◆ What the task requires ◆
Below are the records. Retype exactly the lines between the lines holding "atom 20.5 Å^3/atom" and "0.255 states/eV per atom", inclusive.

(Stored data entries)
────

* MgCdSe2 (space group R3m), -3.6% uniaxial strain along [0001], other dimensions held: SevenNet-0 (machine-learned potential) strain energy 8.097 meV atom⁻¹, σ_uniaxial (tensile > 0) -2.526 GPa
* trigonal barium disilicide: HSE06 (remark: without LO-TO splitting) highest phonon wavenumber at q = 0 (without LO–TO splitting) 412 cm-1; vs measured: BaSi2 (orthorhombic, Pnma): highest zone-centre phonon 486 cm⁻¹ (film, Raman microscopy)
* Hf3Ni2Cu (space group P4/mmm, #123): r2SCAN mean density of states in a window of roughly ±0.2 eV centred on E_F 0.943 states/eV per atom
* Heusler FeCo2Ge (space group Fm-3m, #225), uniaxial strain ∥ [111]: +1.6%, transverse dimensions constant: r2SCAN net magnetization 1.50 μ_B/atom; vs measured: unstrained FeCo2Ge (L2_1, Fm-3m): saturation moment per atom 1.43 μB
* Ca2MgTe3 (space group Immm, #71): r2SCAN average volume per atom 30.5 Å^3/atom
* La2ZnAgGe2 (space group P-6m2): HISS theoretical E_g 0.00 eV
* HfPdSi (space group P-62m, #189): r2SCAN average volume per atom 16.1 Å^3/atom; vs measured: HfPdSi (Pnma): volume 16.05 Å³/atom (diffraction)
* ordered Si0.5Ge0.5 (space group Fmmm, #69), at 3 GPa: HSE06 theoretical E_g 0.53 eV; vs measured: Si0.5Ge0.5 (alloy, amorphous): optical gap 1.45 eV (film, hydrogenated a-Si,Ge:H, about 50 at.% Ge, glow discharge, Tauc plot)
* ScLa (space group P-3m1, #164): PET-OMAD-S (machine-learned potential) heat of formation 0.05 eV/atom
* Sr4N2ClI (space group R-3m, #166): PBEsol average volume per atom 24.3 Å^3/atom
* RhCu2In (space group Cmmm, #65): MACE-MPA-0 (machine-learned potential) average volume per atom 14.7 Å^3/atom
* BaPt2Zn2 (space group I4/mmm, #139), at 2 GPa: r2SCAN average volume per atom 20.5 Å^3/atom
* Zr3CuZn2 (space group P4mm, #99): MACE-MPA-0 (machine-learned potential) compression modulus 88 GPa
* CsRb3H4Po4 (space group Imm2, #44): PBEsol average volume per atom 33.4 Å^3/atom
* V5Pd (space group Cmmm, #65), at 1.5 GPa: MACE-MPA-0 (machine-learned potential) minimum optical phonon frequency ω_min at the Γ point (imaginary modes negative) 111.5 cm-1
* HfZrNb2Si2 (space group I4mm, #107): LDA average volume per atom 17.2 Å^3/atom
* CdZn4S2Te3 (space group R3m), -1.6% biaxial strain in the (10-10) plane: PBEsol average volume per atom 25.0 Å^3/atom
* TiWGeSi3 (space group P4mm, #99): HSE06 mean density of states in a window of roughly ±0.2 eV centred on E_F 0.255 states/eV per atom
* 2H-molybdenum ditelluride (space group P6_3/mmc, #194): rev-vdW-DF2 minimum optical phonon frequency ω_min at the Γ point (imaginary modes negative) 24.75 cm-1, average lattice thermal conductivity at room temperature 15.88 W/(m K), lattice thermal conductivity perpendicular to the c axis at room temperature 22.54 W/(m K), lattice thermal conductivity (κ_xx + κ_yy + κ_zz)/3 at room temperature with one isotope per element 16.86 W/(m K); vs measured: thermal conductivity 19 W/(m K) (single crystal, in the basal plane, 300 K, beam-offset TDTR)
* Sn2Si3 (space group Imm2), at 3 GPa: PET-OMAD-S (machine-learned potential) (remark: without LO-TO splitting) highest phonon wavenumber at q = 0 (without LO–TO splitting) 468 cm-1
* ordered HgAs1.25P0.75 (space group P1, #1): HSE06 heat of formation 0.00 eV/atom
* Ga2Al3N3As2 (space group Imm2, #44): PBEsol average volume per atom 14.7 Å^3/atom
* Rb2TlInO4 (space group P2/m, #10), +2% equibiaxial strain in (010), other strain components zero: r2SCAN average nearest-neighbor distance 2.428 Å, shortest center-to-vertex distance in the In coordination polyhedron 2.257 Å, longest In–neighbour distance in the first coordination sphere 2.271 Å
* LaIn2AuO6 (space group P-1, #2): MACE-MPA-0 (machine-learned potential) compression modulus 116 GPa
* Li2SrI4 (space group C2/m): PBEsol hole effective mass (harmonic mean over directions) 0.845 m_e, G_H 4.15 GPa, Hill-averaged Young's modulus 11.09 GPa, ν_VRH 0.337, v_L (polycrystal) 2.095 km s⁻¹
* Cd4S2SeTe (space group I-42m, #121): r2SCAN hole effective mass (harmonic mean over directions) 0.276 m_e
* WTlOBr4 (space group C2/m, #12), (100) in-plane biaxial strain of -0.8%: r²SCAN+rVV10 mean density of states in a window of roughly ±0.2 eV centred on E_F 0.857 states/eV per atom, strain energy 1.594 meV atom⁻¹, mean biaxial stress (tension positive) -1.268 GPa
* OsTlCl6 (space group R-3m, #166): r2SCAN heat of formation -0.81 eV/atom
* Cs2CaCd2Se4 (space group C2/m, #12), -3% equibiaxial strain in (010), other strain components zero: PBEsol static dielectric constant κ 10.4
* Cd3Zn2SeTe4 (space group R3m, #160): r2SCAN theoretical E_g^dir 0.952 eV
* ScPdCuGe2 (space group I-4m2): PBEsol mean density of states in a window of roughly ±0.2 eV centred on E_F 0.360 states/eV per atom, G_H 39.72 GPa, Hill-averaged Young's modulus 107.7 GPa, C11 152.3 GPa, C12 97.00 GPa, C13 108.5 GPa
* RhAl5 (space group P-62m, #189): HSE06 mean density of states in a window of roughly ±0.2 eV centred on E_F 0.475 states/eV per atom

────

◆ Written solution ◆
* BaPt2Zn2 (space group I4/mmm, #139), at 2 GPa: r2SCAN average volume per atom 20.5 Å^3/atom
* Zr3CuZn2 (space group P4mm, #99): MACE-MPA-0 (machine-learned potential) compression modulus 88 GPa
* CsRb3H4Po4 (space group Imm2, #44): PBEsol average volume per atom 33.4 Å^3/atom
* V5Pd (space group Cmmm, #65), at 1.5 GPa: MACE-MPA-0 (machine-learned potential) minimum optical phonon frequency ω_min at the Γ point (imaginary modes negative) 111.5 cm-1
* HfZrNb2Si2 (space group I4mm, #107): LDA average volume per atom 17.2 Å^3/atom
* CdZn4S2Te3 (space group R3m), -1.6% biaxial strain in the (10-10) plane: PBEsol average volume per atom 25.0 Å^3/atom
* TiWGeSi3 (space group P4mm, #99): HSE06 mean density of states in a window of roughly ±0.2 eV centred on E_F 0.255 states/eV per atom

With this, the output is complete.